Just like many other professions, training the future diplomats starts from the bottom up. Hands-on experiences, coupled with classroom education and debate, can give future statesmen and women the firm foundation to aspire to be, say, Secretary of State John Kerry.
Thankfully, this is something Secretary Kerry knows full well: He announced Diplomacy Lab, a new program that will help the U.S. State Department partner with America’s best universities to solve the world’s toughest challenges during a town hall with college students and congressional interns on March 19.
As Dr. Tomicah Tillemann, Senior Advisor to the Secretary for Civil Society and Emerging Democracies, explained in a video and article, the idea stemmed from the question, “What would would happen if we could get America’s best students to help solve some of the biggest challenges?” The answer rested in a symbiotic relationship between the State Department and college students.
Under the program, the State Department will identify a pressing issue and enlist a specific class or group of students to develop new ideas and solutions.

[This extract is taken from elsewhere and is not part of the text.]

Computed values

* C2 O6 Pt1 Rb2 [C2/m]: r2SCAN shifted to the HSE06 gap refractive index at 589 nm (at 13° from c) 1.62, refractive index at 589 nm (at 13° from a) 1.71, refractive index at 589 nm (along b) 1.80
* At2 In1 Tl1 [R$\bar{3}$m]: r2SCAN+rVV10 shifted to the HSE06 gap refractive index at 589 nm (across c) 3.38, refractive index at 589 nm (along c) 3.37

They’ll then pass them back to their source, who will channel the ideas directly into policy. This process of reaching out beyond government to bring people into world of foreign policy will diversify opinions and perspectives.

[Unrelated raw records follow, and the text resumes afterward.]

r2SCAN+rVV10 run on R-3m PdCoO₂(0001) on top of R-3 ScCl₃(0001), coincidence cell 2 (remark: this method failed a lab check: work of separation) finished: work of separation (WoS) = 1.09 J/m²
r2SCAN+rVV10 run on I4/mmm La₂BiO₂(101) on top of Cmcm LaRh(010) finished: work of separation (WoS) = 1.42 J/m², shortest interatomic distance across the interface = 2.46 angstrom, CPD = 0.354 eV
r2SCAN+rVV10 run on P2₁/m MoTe₂(001) on top of P4₂/nmc ZrO₂(101) (remark: this method failed a lab check: work of separation) finished: work of separation (WoS) = 0.481 J/m²
r2SCAN+rVV10 run on Pnma SrCaSi(100) on P4/nmm BaHI(001) finished: work of separation (WoS) = 0.304 J/m², shortest interatomic distance across the interface = 3.39 angstrom, dipole potential step across the interface = -0.472 eV
r2SCAN+rVV10 run on P-4m2 CdZnTe₂(100) [zincblende (110)] on top of Immm Sr₂PdO₃(001) finished: work of separation (WoS) = 0.412 J/m², shortest interatomic distance across the interface = 2.27 angstrom, dipole potential step across the interface = 1.87 eV
r2SCAN+rVV10 run on R-3m RbTmS₂(10-14) on top of F-43m InP(110) finished: work of separation (WoS) = 0.642 J/m², shortest interatomic distance across the interface = 2.62 angstrom, dipole potential step across the interface = -1.29 eV
r2SCAN+rVV10 run on P-1 HfZrO₄(110) [baddeleyite (110)] on top of R-3 ZnSnF₆(11-20) finished: work of separation (WoS) = 2.08 J/m², shortest interatomic distance across the interface = 1.96 angstrom, dipole potential step across the interface = -3.01 eV
r2SCAN+rVV10 run on I4/mmm TiH₂(101) on top of Im-3m W(110) finished: work of separation (WoS) = 3.83 J/m², shortest interatomic distance across the interface = 1.88 angstrom, CPD = -0.885 eV
r2SCAN+rVV10 run on I4/mmm NbGa₃(001) on top of P-6m2 WC(10-11) finished: work of separation (WoS) = 3.85 J/m², shortest interatomic distance across the interface = 2.29 angstrom, CPD = 0.222 eV
r2SCAN+rVV10 run on R-3m RbNdSe₂(0001) on top of I-42d CuBS₂(103) finished: work of separation (WoS) = 0.275 J/m², shortest interatomic distance across the interface = 3.26 angstrom, dipole potential step across the interface = -2.60 eV
r2SCAN+rVV10 run on P2₁/m Ta₂Se₃(10-1) on top of Pm-3m ScF₃(110) (remark: this method failed a lab check: work of separation) finished: work of separation (WoS) = 0.422 J/m²
r2SCAN+rVV10 run on C2/c Bi2Se3O10(100) on R-3m NaInSe2(01-12) finished: work of separation (WoS) = 0.708 J/m², shortest interatomic distance across the interface = 2.36 angstrom, dipole potential step across the interface = 0.298 eV
r2SCAN+rVV10 run on Pm-3n W(100) on top of Fm-3m ScN(100) (remark: this method failed a lab check: work of separation) finished: work of separation (WoS) = 2.36 J/m²
r2SCAN+rVV10 run on Cmcm Hf3AlN(010) on P63/mmc BaAgSb(10-10) (remark: this method failed a lab check: work of separation) finished: work of separation (WoS) = 1.99 J/m²
r2SCAN+rVV10 run on P6₃/mmc InSe(0001) on top of F-43m AlP(110), coincidence cell 2 finished: work of separation (WoS) = 0.196 J/m², shortest interatomic distance across the interface = 3.51 angstrom, dipole potential step across the interface = -0.0337 eV
r2SCAN+rVV10 run on I4/mcm Hf₂Ge(211) on top of Fm-3m RbF(100) (remark: this method failed a lab check: work of separation) finished: work of separation (WoS) = 0.796 J/m²
r2SCAN+rVV10 run on Au(001) on orthorhombic perovskite-type SrHfO₃(001) (remark: this method failed a lab check: a work of adhesion's change between two substrates) finished: interfacial cleavage energy = 1.13 J/m², adhesion energy Wad (capped at twice the metal's surface energy) = 1.13 J/m², contact angle (CA) = 101 degrees
r2SCAN+rVV10 run on P4₂/nmc HgI₂(001) on top of Pm-3m RbCaF₃(100) finished: work of separation (WoS) = 0.225 J/m², shortest interatomic distance across the interface = 3.12 angstrom, dipole potential step across the interface = 0.393 eV
r2SCAN+rVV10 run on Pnnm Ti₂Se(010) on top of P6₃/mmc Mg(0001) finished: work of separation (WoS) = 1.54 J/m², shortest interatomic distance across the interface = 2.56 angstrom, CPD = -0.137 eV
r2SCAN+rVV10 run on I4/mmm Na₃PaF₈(001) on top of I-4 ZnAl₂Se₄(100) finished: work of separation (WoS) = 0.152 J/m², shortest interatomic distance across the interface = 3.24 angstrom, dipole potential step across the interface = -0.464 eV
r2SCAN+rVV10 run on P2₁/c XeF₄(10-2) on top of Pnma MoO₃(100) finished: work of separation (WoS) = 0.158 J/m², shortest interatomic distance across the interface = 2.65 angstrom, dipole potential step across the interface = -0.0257 eV
r2SCAN+rVV10 run on Fm-3m Na₂O(111) on top of I4₁/a CaMoO₄(101), coincidence cell 2 finished: work of separation (WoS) = 0.824 J/m², shortest interatomic distance across the interface = 2.16 angstrom, dipole potential step across the interface = -0.403 eV
r2SCAN+rVV10 run on P6₃/mmc MoTe₂(0001) on top of Cmm2 V₂MoO₈(010) finished: work of separation (WoS) = 0.396 J/m², shortest interatomic distance across the interface = 3.16 angstrom, dipole potential step across the interface = -1.87 eV
r2SCAN+rVV10 run on I4/m Hf₅Te₄(100) on top of Fm-3m Cu(110), coincidence cell 3 finished: work of separation (WoS) = 1.33 J/m², shortest interatomic distance across the interface = 2.52 angstrom, CPD = -1.14 eV
r2SCAN+rVV10 run on R3m MoS2(0001) on P-3m1 SnSe2(0001) finished: work of separation (WoS) = 0.263 J/m², shortest interatomic distance across the interface = 3.47 angstrom, dipole potential step across the interface = 0.0156 eV
r2SCAN+rVV10 run on R-3m Sr3V2O8(0001) on P63/mmc WSe2(0001) finished: work of separation (WoS) = 0.379 J/m², shortest interatomic distance across the interface = 3.32 angstrom, dipole potential step across the interface = -0.449 eV
r2SCAN+rVV10 run on Cmcm HfSi₂(010) on top of P2/c Lu₂WO₆(001), coincidence cell 3 (remark: this method failed a lab check: work of separation) finished: work of separation (WoS) = 2.10 J/m²
r2SCAN+rVV10 run on Pm-3m CsPbBr₃(100) on top of P6₃/mmc AgAlO₂(10-10) finished: work of separation (WoS) = 0.589 J/m², shortest interatomic distance across the interface = 2.64 angstrom, dipole potential step across the interface = -0.294 eV
r2SCAN+rVV10 run on Pbam PbZrO₃(011) on top of Pmn2₁ Cu₃AsS₄(010) finished: work of separation (WoS) = 0.533 J/m², shortest interatomic distance across the interface = 1.95 angstrom, dipole potential step across the interface = 0.173 eV
r2SCAN+rVV10 run on R-3m PdCoO₂(01-15) on top of P6₃/mmc Re(0001) finished: work of separation (WoS) = 3.45 J/m², shortest interatomic distance across the interface = 2.04 angstrom, CPD = -0.835 eV
r2SCAN+rVV10 run on P-31m SrSb₂O₆(10-12) on top of Pnna GeAsSe(001), coincidence cell 2 finished: work of separation (WoS) = 0.327 J/m², shortest interatomic distance across the interface = 2.71 angstrom, dipole potential step across the interface = 0.828 eV
r2SCAN+rVV10 run on Ni(001) on lithium niobate-type LiNbO₃(11−20) (remark: this method failed a lab check: a work of adhesion's change between two substrates) finished: interfacial cleavage energy = 1.71 J/m², adhesion energy Wad (capped at twice the metal's surface energy) = 1.71 J/m², contact angle (CA) = 114 degrees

It also helps the students. The idea for Diplomacy Lab grew out of conversations with university leaders who told Tillemann and his team that today’s students want to do more than write papers for the sake of writing papers. With an ever-growing to-do list and a stagnant budget, the lab allows the State Department to rely on just more than diplomats, while enabling students to get real-world experience. Just like Model UN helps high school students see the world through a geopolitical lens, this will shape college students’ diplomatic point of view.

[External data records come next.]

## Pd-Au-Bi compound PdAu₂Bi (#216)
r2SCAN meta-GGA results
4d-projected electron count per Pd site in the occupied bands: 9.4
occupied Pd 4d band centre relative to E_F: -2.68 eV
5d-projected electron count per Au site in the occupied bands: 9.7
occupied Au 5d band centre relative to E_F: -4.64 eV
6s-projected electron count per Bi site in the occupied bands: 1.9
occupied Bi 6s band centre relative to E_F: -11.23 eV

## BaCuCrS3 (P21/m)
r2SCAN meta-GGA results
3p-projected electron count per S site in the occupied bands: 5.0
mean energy of the filled sulfur 3p states measured from the valence band edge: -3.70 eV

## IrPtZn4Ge2 (P-6m2)
r2SCAN meta-GGA results
4s-projected electron count per Ge site in the occupied bands: 1.6
occupied Ge 4s band centre relative to E_F: -9.64 eV
4p-projected electron count per Ge site in the occupied bands: 3.3
occupied Ge 4p band centre relative to E_F: -4.47 eV

## Sb₂OF₈ (#13)
r2SCAN+rVV10 results
2p-projected electron count per F site in the occupied bands: 5.5
mean energy of the filled fluorine 2p states measured from the valence band edge: -2.32 eV

## calcium tin sulfide (CaSn₂S₃) (#11)
r2SCAN meta-GGA results
5s-projected electron count per Sn site in the occupied bands: 1.8
mean energy of the filled tin 5s states measured from the valence band edge: -5.74 eV
5p-projected electron count per Sn site in the occupied bands: 1.7
3p-projected electron count per S site in the occupied bands: 4.9
mean energy of the filled sulfur 3p states measured from the valence band edge: -3.16 eV

## BaSr4Al9 (R-3m)
r2SCAN meta-GGA results
5p-projected electron count per Ba site in the occupied bands: 6.0
occupied Ba 5p band centre relative to E_F: -14.36 eV
3p-projected electron count per Al site in the occupied bands: 2.6
occupied Al 3p band centre relative to E_F: -2.36 eV

## C18H18N4NiO6 (P-1)
r2SCAN+rVV10 results
2p-projected electron count per C site in the occupied bands: 2.6
mean energy of the filled carbon 2p states measured from the valence band edge: -5.32 eV
2p-projected electron count per O site in the occupied bands: 4.8
mean energy of the filled oxygen 2p states measured from the valence band edge: -4.40 eV

## La3Y3ScSe8 (R-3m)
r2SCAN+rVV10 results
4p-projected electron count per Se site in the occupied bands: 4.6
occupied Se 4p band centre relative to E_F: -4.49 eV

## calcium copper antimonide (Ca₂CuSb₂) (#36)
r2SCAN+rVV10 results
3d-projected electron count per Cu site in the occupied bands: 9.8
occupied Cu 3d band centre relative to E_F: -2.60 eV
5s-projected electron count per Sb site in the occupied bands: 1.8
occupied Sb 5s band centre relative to E_F: -8.85 eV
5p-projected electron count per Sb site in the occupied bands: 4.6
occupied Sb 5p band centre relative to E_F: -1.83 eV

## Li-Sr-In compound Li₂Sr₃In (#164)
r2SCAN meta-GGA results
5s-projected electron count per In site in the occupied bands: 1.7
occupied In 5s band centre relative to E_F: -5.01 eV
5p-projected electron count per In site in the occupied bands: 3.6
occupied In 5p band centre relative to E_F: -0.89 eV

## Zr-Pd-In compound Zr₄Pd₂In₅ (#10)
r2SCAN meta-GGA results
5p-projected electron count per In site in the occupied bands: 2.2
occupied In 5p band centre relative to E_F: -2.84 eV

## LiEuGe2 (Pnma)
r2SCAN meta-GGA results
5d-projected electron count per Eu site in the occupied bands: 1.7
occupied Eu 5d band centre relative to E_F: -2.79 eV
4f-projected electron count per Eu site in the occupied bands: 6.8
occupied Eu 4f band centre relative to E_F: -0.34 eV
4s-projected electron count per Ge site in the occupied bands: 1.3
occupied Ge 4s band centre relative to E_F: -8.35 eV

## Ta-Mo compound Ta₇Mo₅ (#65)
r2SCAN meta-GGA results
5d-projected electron count per Ta site in the occupied bands: 4.0
occupied Ta 5d band centre relative to E_F: -1.95 eV
4d-projected electron count per Mo site in the occupied bands: 5.3
occupied Mo 4d band centre relative to E_F: -2.17 eV

## calcium lanthanum rhodium antimonide (CaLa₂Rh₄Sb₃) (#115)
r2SCAN meta-GGA results
5d-projected electron count per La site in the occupied bands: 2.1
occupied La 5d band centre relative to E_F: -2.43 eV
4f-projected electron count per La site in the occupied bands: 0.2
occupied La 4f band centre relative to E_F: -1.75 eV
4d-projected electron count per Rh site in the occupied bands: 8.6
occupied Rh 4d band centre relative to E_F: -2.45 eV

## Sb₂Se (#10)
r2SCAN+rVV10 results
5s-projected electron count per Sb site in the occupied bands: 1.8
occupied Sb 5s band centre relative to E_F: -9.18 eV
5p-projected electron count per Sb site in the occupied bands: 3.0
occupied Sb 5p band centre relative to E_F: -3.53 eV
4p-projected electron count per Se site in the occupied bands: 4.4
occupied Se 4p band centre relative to E_F: -3.46 eV

## Rb-K-Na-Bi compound RbKNaBi (#186)
r2SCAN+rVV10 results
4p-projected electron count per Rb site in the occupied bands: 6.0
mean energy of the filled rubidium 4p states measured from the valence band edge: -12.09 eV
3p-projected electron count per K site in the occupied bands: 6.0
mean energy of the filled potassium 3p states measured from the valence band edge: -15.03 eV
6s-projected electron count per Bi site in the occupied bands: 1.8
mean energy of the filled bismuth 6s states measured from the valence band edge: -9.15 eV

## SrYAgCl6 (P-31c)
r2SCAN+rVV10 results
4d-projected electron count per Ag site in the occupied bands: 9.9
mean energy of the filled silver 4d states measured from the valence band edge: -1.36 eV
4d-projected electron count per Y site in the occupied bands: 1.6
3p-projected electron count per Cl site in the occupied bands: 5.6
mean energy of the filled chlorine 3p states measured from the valence band edge: -2.49 eV

## gold rhodium telluride (AuRh₂Te₄) (#12)
r2SCAN meta-GGA results
5p-projected electron count per Te site in the occupied bands: 4.1
occupied Te 5p band centre relative to E_F: -3.61 eV

## Ba-Sr-Ag compound Ba₃Sr₂Ag₃ (#63)
r2SCAN meta-GGA results
5p-projected electron count per Ba site in the occupied bands: 6.0
occupied Ba 5p band centre relative to E_F: -14.63 eV
4d-projected electron count per Ag site in the occupied bands: 9.9
occupied Ag 4d band centre relative to E_F: -4.91 eV

## Ni₈Si₂As (#12)
r2SCAN meta-GGA results
3d-projected electron count per Ni site in the occupied bands: 8.9
occupied Ni 3d band centre relative to E_F: -2.04 eV
3p-projected electron count per Si site in the occupied bands: 3.1
occupied Si 3p band centre relative to E_F: -4.85 eV
4s-projected electron count per As site in the occupied bands: 1.6
occupied As 4s band centre relative to E_F: -12.86 eV

## Y-Zn-Ga-Al compound YZnGa₂Al (#119)
r2SCAN meta-GGA results
4p-projected electron count per Ga site in the occupied bands: 2.7
occupied Ga 4p band centre relative to E_F: -3.73 eV
3p-projected electron count per Al site in the occupied bands: 2.3
occupied Al 3p band centre relative to E_F: -4.51 eV

## Ni₈Si₂Sb (#12)
r2SCAN meta-GGA results
5p-projected electron count per Sb site in the occupied bands: 3.6
occupied Sb 5p band centre relative to E_F: -5.12 eV

## Sr6AsP2I3 (C2/m)
r2SCAN+rVV10 results
4s-projected electron count per As site in the occupied bands: 1.8
mean energy of the filled arsenic 4s states measured from the valence band edge: -8.60 eV
4p-projected electron count per As site in the occupied bands: 5.0
mean energy of the filled arsenic 4p states measured from the valence band edge: -0.44 eV
3p-projected electron count per P site in the occupied bands: 5.0
mean energy of the filled phosphorus 3p states measured from the valence band edge: -0.56 eV

## Mg8CuAg2 (C2/m)
r2SCAN meta-GGA results
3d-projected electron count per Cu site in the occupied bands: 9.9
occupied Cu 3d band centre relative to E_F: -3.21 eV
4d-projected electron count per Ag site in the occupied bands: 9.9
occupied Ag 4d band centre relative to E_F: -5.48 eV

- Students at The College of William & Mary worked with the Office of Global Criminal Justice to find new and more effective ways to hold war criminals accountable.
- Students at the University of Virginia helped the Office of Global Women’s Issues to shape gender policy in Afghanistan.
- Students at the University of Oklahoma are working with our Office of Criminal Justice and Assistance Partnerships to understand how countries with Sharia Law can implement legal reforms that protect human rights.
- Students at Florida International University are helping us combat violence in prisons around the world.
With the program in full swing, that list is only going to get longer.